The World marched for Climate Change as Millions Face Starvation




While the world marched to bring attention to the impacts of climate change on Saturday, in Africa, over 20 million people are starving because of a prolonged and devastating drought brought on by the very thing we want the world to acknowledge.

Almost two months ago, Digital Journal reported that four regions in Africa were singled out by the U.N. General-Secretary in a $4.4 billion appeal to avert catastrophic starvation and death. Populations in Somalia, northeast Nigeria, South Sudan, and Yemen have all been hit hard due to a prolonged drought, failed crops and internal violence.
One day before the worldwide climate march, officials with the United Nations' Food and Agriculture Organization (FAO) and the World Food Programme (WFP) called on the international community again, to step up action to prevent further deaths in drought-hit regions in Africa.

Of the $4.4 billion needed by the international agencies, countries around the world have ponied up a paltry $984 million, according to UN humanitarian agency spokesman Jens Laerke two weeks ago.
The growing food insecurity is driving people from their homes, leaving families with no livelihoods and agriculture or food production, creating situations where there is a loss of the ability to help themselves. "The crisis .. is rooted in decades of neglect, lack of rural development and the impact of climate change," FAO Director-General Jose Graziano da Silva said in a statement.

"Many people have already died," FAO Director-General José Graziano da Silva said at a briefing on the sidelines of FAO's Council - the executive arm of FAO's governing body. "Peace is, of course, the key to ending these crises. But even in times of conflict, there is much we can do to fight hunger and avoid famine... I visited Maiduguri in northeastern Nigeria and saw myself how powerful agricultural support can be in a humanitarian crisis," he said.
And while internal conflict is a common thread within the four countries, it is important that we remember that for the majority of the populations, conflict is not behind the starvation and death they are now facing. Combined, a total of 30 million people are grappling to find enough food to eat every day.

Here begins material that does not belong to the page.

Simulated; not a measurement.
{"formula": "CaSn2O5", "space_group": "P-1", "property": "Seebeck coefficient against doping and temperature", "of": {"carriers": "holes"}, "method": {"name": "Boltzmann equation at a constant relaxation time, on r²SCAN's bands with spin–orbit coupling", "program": "The DFT code and BoltzTraP2 26.3.1", "known_error": "In our only tests with gaps over 1 eV in r²SCAN, on three oxides and TiCoSb, whose gaps reach 2.2 eV, it fell short of all 14 measured coefficients, typically by a third."}, "notes": ["BoltzTraP2 interpolated the bands from 270 k-points that symmetry leaves distinct, and misses further points near the edges by about 2 meV.", "Each mass is that of one parabolic band with as many holes and the same conductivity or Seebeck coefficient.", "The values without an axis are for grains of all orientations side by side. In so low a symmetry the axes are the conductivity's principal ones, which are found anew at each doping and temperature.", "While one sign of carrier conducts, the coefficient depends on how the relaxation time changes with energy, and not on its length. The second set of values has scattering in proportion to the density of states, which in doped crystals missed measurements by more, nearly always falling short, and sometimes had the wrong sign.", "Doping only moves the Fermi level in the static crystal's bands, which is crude at 10²¹ per cm³. Phonon drag and polarons are left out, and whether the crystal can be so doped or so heated isn't calculated.", "The remaining notes are on the crystal's structure and ground state.", "The gap of an oxide of Zn, Cd, In or tetravalent Sn in r²SCAN is often half the real one."], "caution": "Some of these results are doubtful; see the notes after them.", "values": {"net_doping_per_cm3": [1e+18, 1e+19, 1e+20, 1e+21], "seebeck_coefficient_microvolt_per_K": {"300 K": [743, 544, 348, 164], "600 K": [811, 612, 414, 217], "900 K": [845, 646, 448, 250]}, "seebeck_coefficient_with_scattering_by_density_of_states_microvolt_per_K": {"300 K": [650, 452, 259, 102], "600 K": [762, 563, 366, 177], "900 K": [811, 613, 415, 220]}, "seebeck_coefficient_by_axis_microvolt_per_K": {"best conducting": {"300 K": [753, 555, 358, 169], "600 K": [810, 612, 413, 215], "900 K": [840, 642, 444, 245]}, "second": {"300 K": [734, 536, 340, 162], "600 K": [814, 616, 418, 222], "900 K": [850, 652, 454, 256]}, "third": {"300 K": [723, 524, 329, 149], "600 K": [806, 608, 410, 216], "900 K": [851, 653, 455, 259]}}, "conductivity_over_relaxation_time_1e18_per_ohm_m_s": {"300 K": [0.0066, 0.066, 0.64, 5.6], "600 K": [0.0042, 0.042, 0.42, 3.9], "900 K": [0.003, 0.03, 0.3, 2.9]}, "conductivity_over_relaxation_time_by_axis_1e18_per_ohm_m_s": {"best conducting": {"300 K": [0.011, 0.11, 1.1, 9.9], "600 K": [0.0073, 0.073, 0.72, 6.7], "900 K": [0.0052, 0.052, 0.52, 4.9]}, "second": {"300 K": [0.0053, 0.052, 0.51, 4.3], "600 K": [0.0033, 0.033, 0.33, 3.1], "900 K": [0.0025, 0.025, 0.24, 2.3]}, "third": {"300 K": [0.0035, 0.035, 0.34, 2.7], "600 K": [0.002, 0.02, 0.2, 1.8], "900 K": [0.0015, 0.015, 0.15, 1.4]}}, "fermi_level_below_the_valence_band_top_eV": {"300 K": [-0.16, -0.1, -0.04, 0.03], "600 K": [-0.38, -0.26, -0.14, -0.02], "900 K": [-0.63, -0.45, -0.27, -0.08]}, "conductivity_mass_in_electron_masses": {"300 K": [4.3, 4.3, 4.4, 5.0], "600 K": [6.7, 6.7, 6.8, 7.3], "900 K": [9.3, 9.3, 9.3, 9.9]}, "seebeck_mass_in_electron_masses": {"300 K": [6.9, 6.9, 6.9, 7.0], "600 K": [5.8, 5.8, 5.8, 5.5], "900 K": [5.1, 5.1, 5.0, 4.9]}, "highest_power_factor_over_relaxation_time_1e10_W_per_m_K2_s": {"300 K": 15, "600 K": 18, "900 K": 18}, "doping_at_that_power_factor_per_cm3": {"300 K": 9e+20, "600 K": 1e+21, "900 K": 1e+21}, "seebeck_coefficient_at_that_power_factor_microvolt_per_K": {"300 K": 173, "600 K": 217, "900 K": 250}, "gap_of_these_bands_eV": 2.5}, "structure": {"cell": {"a": 5.417, "b": 6.108, "c": 7.461, "alpha": 108.29, "beta": 92.13, "gamma": 114.24}, "sites": [["Ca", "2i", 0.3464, 0.7024, 0.2499], ["Sn", "1a", 0, 0, 0], ["Sn", "1b", 0, 0, 0.5], ["Sn", "2i", 0.3706, 0.7363, 0.7628], ["O", "2i", 0.0256, 0.669, 0.871], ["O", "2i", 0.2032, 0.0309, 0.2626], ["O", "2i", 0.263, 0.8581, 0.5656], ["O", "2i", 0.3036, 0.371, 0.6477], ["O", "2i", 0.407, 0.1786, 0.9767]], "relaxed_in": "r²SCAN", "starting_structure": "a guess, made by putting other elements into another crystal's structure, and relaxing or resizing it with learned potentials"}, "ground_state": {"method": "r²SCAN", "program": "dft", "energy_above_hull_meV_per_atom": 68, "magnetic_order": "none"}, "notes_on_the_results": {"notes": ["The bands have a gap of 2.50 eV, against a gap of 2.50 eV without spin–orbit coupling.", "Within 0.3 eV of their top, the valence bands have maxima at a point near k = (0.06, 0.51, −0.33) (2 valleys), at the zone-boundary point k = (0.5, −0.5, 0) (one valley, 0.02 eV lower), at Γ (one valley, 0.19 eV lower) and at a point near k = (0.48, −0.01, 0.18) (2 valleys, 0.27 eV lower). Here k is in the reciprocal axes of the conventional cell. Valleys with a barrier of under 15 meV between them count as one.", "The highest power factor is sought among the dopings of 10¹⁷ to 10²¹ per cm³ that give the coefficient the carriers' own sign, and leave the Fermi level within 0.5 eV of the gap. At 600 and 900 K it is still rising at one of those limits.", "The remaining notes are on the crystal's structure and ground state.", "Learned potentials relaxed some other structures of this formula and put them higher, and DFT didn't calculate them, so one may still be lower."]}, "run_times": {"this_property": ["r²SCAN+SOC single point with band energies, 3 runs (16 atoms, 60 k-points): from 29 s (bands at 62 k-points) to 46 s (bands at 148 k-points) on 16 vCPUs (AMD EPYC), summing to 1.9 min.", "BoltzTraP2, band interpolation and Boltzmann transport (16 atoms, 14 bands, 270 irreducible k-points): 10 s on 4 vCPUs (AMD EPYC).", "BoltzTraP2, band interpolation and search for valleys (16 atoms, 14 bands, 270 irreducible k-points): 5 s on 4 vCPUs (AMD EPYC).", "Together these used 31 vCPU-minutes."]}}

While hundreds of thousands of people around the world marched on Saturday, a humanitarian crisis unlike anything we have seen since World War II is unfolding right under our noses. If we want world leaders to acknowledge that climate change is happening, all we need to do is have them look to the African continent.
Climate change is happening, and along with it, conflicts that take advantage of the lack of food, water, and other resources. We are learning that climate change increases the difficulty of trying to deal with conflicts because so many environmental factors interact with social, political and economic factors.